Movie review - "Jassy" (1947) **

Dull Gainsborough melodrama, which helped kill off the cycle despite the fact it was shot in Technicolor and stars Margaret Lockwood. Part of the problem is that Lockwood doesn't play a villain - but she's not really a heroine either. She plays a half gypsy villager who goes to work for a once-rich family impoverished due to dad's gambling.

There's plenty of plot and characters: a blacksmith's daughter is literally struck dumb, an aristocratic gambler (Dennis Price) is caught cheating and shoots himself, women cheat on their husbands, Jassy's (Lockwood's) father is killed, Lockwood becomes friend with Pat Roc (who is the daughter of her former employer), then she becomes head of staff of the noble responsible for her father's death (Basil Sydney), who she then marries. There's poisoning, second sight, and a fair bit of whipping.

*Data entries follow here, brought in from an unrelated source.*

DFT results

optB88-vdW//r2SCAN+rVV10 predicts that the reaction RuO4 → RuO3* + O* at a full inhibitor layer of iodoethane (bound by EtI → C2H4* + I* + ½ H2; 2.5 per nm²) on clean Ru(0001) (1.57 nm² surface unit cell) (remark: not checked against measurements; from a constrained structure, not a true saddle; the inhibitors move aside, over an unknown barrier) has a ΔETS (vs. separated reactants) of -3.63 eV and a change in transition-state energy due to the inhibitor (inhibited − uninhibited, most favorable site on each) of 0.94 eV.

Simulation summary

a learned potential, on slabs that it relaxed and DFT didn't run on KBiO2 [C2/c] finished: weighted surface energy ⟨γ⟩ from the Wulff construction (slabs optimised with an ML potential, not with DFT) = 0.40 J m-2, percentage area of the dominant form in the equilibrium habit, from slabs optimised with a machine-learned interatomic potential and not DFT = 29 %, Wulff shape flatness (MLIP-relaxed slabs, no DFT relaxation) = 1.35, equilibrium crystal shape (ECS) elongation from MLFF-relaxed slabs without DFT relaxation = 1.26, sphericity of the equilibrium crystal shape from slabs relaxed with a machine-learning potential rather than DFT = 0.89
a learned potential, on slabs that it relaxed and DFT didn't run on Na3Ba4SiO [No. 140], face: (0 0 1) finished: weighted surface energy ⟨γ⟩ from the Wulff construction (slabs optimised with an ML potential, not with DFT) = 0.25 J m-2, percentage area of the dominant form in the equilibrium habit, from slabs optimised with a machine-learned interatomic potential and not DFT = 56 %, Wulff shape flatness (MLIP-relaxed slabs, no DFT relaxation) = 1.23, equilibrium crystal shape (ECS) elongation from MLFF-relaxed slabs without DFT relaxation = 1, sphericity of the equilibrium crystal shape from slabs relaxed with a machine-learning potential rather than DFT = 0.92, relative area of the {001} form in the equilibrium morphology (slabs optimised with a machine-learning force field, not by DFT) = 22 %
a learned potential, on slabs that it relaxed and DFT didn't run on In4S3 [No. 58] finished: weighted surface energy ⟨γ⟩ from the Wulff construction (slabs optimised with an ML potential, not with DFT) = 0.52 J m-2, percentage area of the dominant form in the equilibrium habit, from slabs optimised with a machine-learned interatomic potential and not DFT = 28 %, Wulff shape flatness (MLIP-relaxed slabs, no DFT relaxation) = 1.24, equilibrium crystal shape (ECS) elongation from MLFF-relaxed slabs without DFT relaxation = 1.27, sphericity of the equilibrium crystal shape from slabs relaxed with a machine-learning potential rather than DFT = 0.92
a learned potential, on slabs that it relaxed and DFT didn't run on LiYF4 (lithium yttrium fluoride) [No. 88] finished: weighted surface energy ⟨γ⟩ from the Wulff construction (slabs optimised with an ML potential, not with DFT) = 0.71 J m-2, percentage area of the dominant form in the equilibrium habit, from slabs optimised with a machine-learned interatomic potential and not DFT = 57 %, Wulff shape flatness (MLIP-relaxed slabs, no DFT relaxation) = 1, equilibrium crystal shape (ECS) elongation from MLFF-relaxed slabs without DFT relaxation = 1.13, sphericity of the equilibrium crystal shape from slabs relaxed with a machine-learning potential rather than DFT = 0.93
a learned potential, on slabs that it relaxed and DFT didn't run on Hg13Se2 [C2/m] finished: weighted surface energy ⟨γ⟩ from the Wulff construction (slabs optimised with an ML potential, not with DFT) = 0.30 J m-2, percentage area of the dominant form in the equilibrium habit, from slabs optimised with a machine-learned interatomic potential and not DFT = 38 %, Wulff shape flatness (MLIP-relaxed slabs, no DFT relaxation) = 1.64, equilibrium crystal shape (ECS) elongation from MLFF-relaxed slabs without DFT relaxation = 1.07, sphericity of the equilibrium crystal shape from slabs relaxed with a machine-learning potential rather than DFT = 0.85
a learned potential, on slabs that it relaxed and DFT didn't run on Rb3Li3Fe2F12 [Ia-3d] finished: weighted surface energy ⟨γ⟩ from the Wulff construction (slabs optimised with an ML potential, not with DFT) = 0.39 J m-2, percentage area of the dominant form in the equilibrium habit, from slabs optimised with a machine-learned interatomic potential and not DFT = 97 %, Wulff shape flatness (MLIP-relaxed slabs, no DFT relaxation) = 1, equilibrium crystal shape (ECS) elongation from MLFF-relaxed slabs without DFT relaxation = 1, sphericity of the equilibrium crystal shape from slabs relaxed with a machine-learning potential rather than DFT = 0.91
a learned potential, on slabs that it relaxed and DFT didn't run on KGaTi3O8 [No. 10] finished: weighted surface energy ⟨γ⟩ from the Wulff construction (slabs optimised with an ML potential, not with DFT) = 0.86 J m-2, percentage area of the dominant form in the equilibrium habit, from slabs optimised with a machine-learned interatomic potential and not DFT = 30 %, Wulff shape flatness (MLIP-relaxed slabs, no DFT relaxation) = 1.47, equilibrium crystal shape (ECS) elongation from MLFF-relaxed slabs without DFT relaxation = 1.29, sphericity of the equilibrium crystal shape from slabs relaxed with a machine-learning potential rather than DFT = 0.89
a learned potential, on slabs that it relaxed and DFT didn't run on KSc4O6 [No. 11] finished: weighted surface energy ⟨γ⟩ from the Wulff construction (slabs optimised with an ML potential, not with DFT) = 0.58 J m-2, percentage area of the dominant form in the equilibrium habit, from slabs optimised with a machine-learned interatomic potential and not DFT = 53 %, Wulff shape flatness (MLIP-relaxed slabs, no DFT relaxation) = 2.82, equilibrium crystal shape (ECS) elongation from MLFF-relaxed slabs without DFT relaxation = 1.04, sphericity of the equilibrium crystal shape from slabs relaxed with a machine-learning potential rather than DFT = 0.76
a learned potential, on slabs that it relaxed and DFT didn't run on NaLiGe2N2 [No. 194], face: (0 0 1) finished: weighted surface energy ⟨γ⟩ from the Wulff construction (slabs optimised with an ML potential, not with DFT) = 0.87 J m-2, percentage area of the dominant form in the equilibrium habit, from slabs optimised with a machine-learned interatomic potential and not DFT = 37 %, Wulff shape flatness (MLIP-relaxed slabs, no DFT relaxation) = 1.05, equilibrium crystal shape (ECS) elongation from MLFF-relaxed slabs without DFT relaxation = 1, sphericity of the equilibrium crystal shape from slabs relaxed with a machine-learning potential rather than DFT = 0.92, relative area of the {001} form in the equilibrium morphology (slabs optimised with a machine-learning force field, not by DFT) = 26 %
a learned potential, on slabs that it relaxed and DFT didn't run on Sc13Ge16 [No. 63] finished: weighted surface energy ⟨γ⟩ from the Wulff construction (slabs optimised with an ML potential, not with DFT) = 1.04 J m-2, percentage area of the dominant form in the equilibrium habit, from slabs optimised with a machine-learned interatomic potential and not DFT = 50 %, Wulff shape flatness (MLIP-relaxed slabs, no DFT relaxation) = 1.47, equilibrium crystal shape (ECS) elongation from MLFF-relaxed slabs without DFT relaxation = 1.12, sphericity of the equilibrium crystal shape from slabs relaxed with a machine-learning potential rather than DFT = 0.85
a learned potential, on slabs that it relaxed and DFT didn't run on Ta3MoGa2C3 [No. 160] finished: weighted surface energy ⟨γ⟩ from the Wulff construction (slabs optimised with an ML potential, not with DFT) = 1.98 J m-2, percentage area of the dominant form in the equilibrium habit, from slabs optimised with a machine-learned interatomic potential and not DFT = 61 %, Wulff shape flatness (MLIP-relaxed slabs, no DFT relaxation) = 1.13, equilibrium crystal shape (ECS) elongation from MLFF-relaxed slabs without DFT relaxation = 1, sphericity of the equilibrium crystal shape from slabs relaxed with a machine-learning potential rather than DFT = 0.86
a learned potential, on slabs that it relaxed and DFT didn't run on KLaHf2Au4Ga4 [No. 187] finished: weighted surface energy ⟨γ⟩ from the Wulff construction (slabs optimised with an ML potential, not with DFT) = 0.98 J m-2, percentage area of the dominant form in the equilibrium habit, from slabs optimised with a machine-learned interatomic potential and not DFT = 50 %, Wulff shape flatness (MLIP-relaxed slabs, no DFT relaxation) = 2.58, equilibrium crystal shape (ECS) elongation from MLFF-relaxed slabs without DFT relaxation = 1, sphericity of the equilibrium crystal shape from slabs relaxed with a machine-learning potential rather than DFT = 0.81
a learned potential, on slabs that it relaxed and DFT didn't run on Fe4NiSb4 [No. 87] finished: weighted surface energy ⟨γ⟩ from the Wulff construction (slabs optimised with an ML potential, not with DFT) = 0.85 J m-2, percentage area of the dominant form in the equilibrium habit, from slabs optimised with a machine-learned interatomic potential and not DFT = 59 %, Wulff shape flatness (MLIP-relaxed slabs, no DFT relaxation) = 1, equilibrium crystal shape (ECS) elongation from MLFF-relaxed slabs without DFT relaxation = 1.87, sphericity of the equilibrium crystal shape from slabs relaxed with a machine-learning potential rather than DFT = 0.87
a learned potential, on slabs that it relaxed and DFT didn't run on SnGe8As [R-3m] finished: weighted surface energy ⟨γ⟩ from the Wulff construction (slabs optimised with an ML potential, not with DFT) = 0.59 J m-2, percentage area of the dominant form in the equilibrium habit, from slabs optimised with a machine-learned interatomic potential and not DFT = 64 %, Wulff shape flatness (MLIP-relaxed slabs, no DFT relaxation) = 3.37, equilibrium crystal shape (ECS) elongation from MLFF-relaxed slabs without DFT relaxation = 1, sphericity of the equilibrium crystal shape from slabs relaxed with a machine-learning potential rather than DFT = 0.72
a learned potential, on slabs that it relaxed and DFT didn't run on Fe2SnSe5 [No. 14] finished: weighted surface energy ⟨γ⟩ from the Wulff construction (slabs optimised with an ML potential, not with DFT) = 0.46 J m-2, percentage area of the dominant form in the equilibrium habit, from slabs optimised with a machine-learned interatomic potential and not DFT = 57 %, Wulff shape flatness (MLIP-relaxed slabs, no DFT relaxation) = 2.53, equilibrium crystal shape (ECS) elongation from MLFF-relaxed slabs without DFT relaxation = 1.11, sphericity of the equilibrium crystal shape from slabs relaxed with a machine-learning potential rather than DFT = 0.76
a learned potential, on slabs that it relaxed and DFT didn't run on Y2O3 (yttrium(III) oxide) [No. 167] finished: weighted surface energy ⟨γ⟩ from the Wulff construction (slabs optimised with an ML potential, not with DFT) = 1.48 J m-2, percentage area of the dominant form in the equilibrium habit, from slabs optimised with a machine-learned interatomic potential and not DFT = 52 %, Wulff shape flatness (MLIP-relaxed slabs, no DFT relaxation) = 1, equilibrium crystal shape (ECS) elongation from MLFF-relaxed slabs without DFT relaxation = 1.03, sphericity of the equilibrium crystal shape from slabs relaxed with a machine-learning potential rather than DFT = 0.94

It's a mess: Lockwood seems to be shaping up as this sympathetic villain, whose good father was killed by a drunken rich noble, who she then dominates, marries and refuses to sleep with in revenge... but he is killed by the deaf girl. And Lockwood is united with the spunky noble (Dermot Walsh) guy. Pat Roc seems to be the good girl in love with the spunky noble but in actual fact she loves someone else. Was this rewritten?

They tampered with the formula too much on this one. Colour doesn't really help it much either. Lockwood isn't in great form and Dermot Walsh a poor Stewart Granger substitute but Basil Sydney and Dennis Price are fine, as is John Laurie and Ernest Thesiger.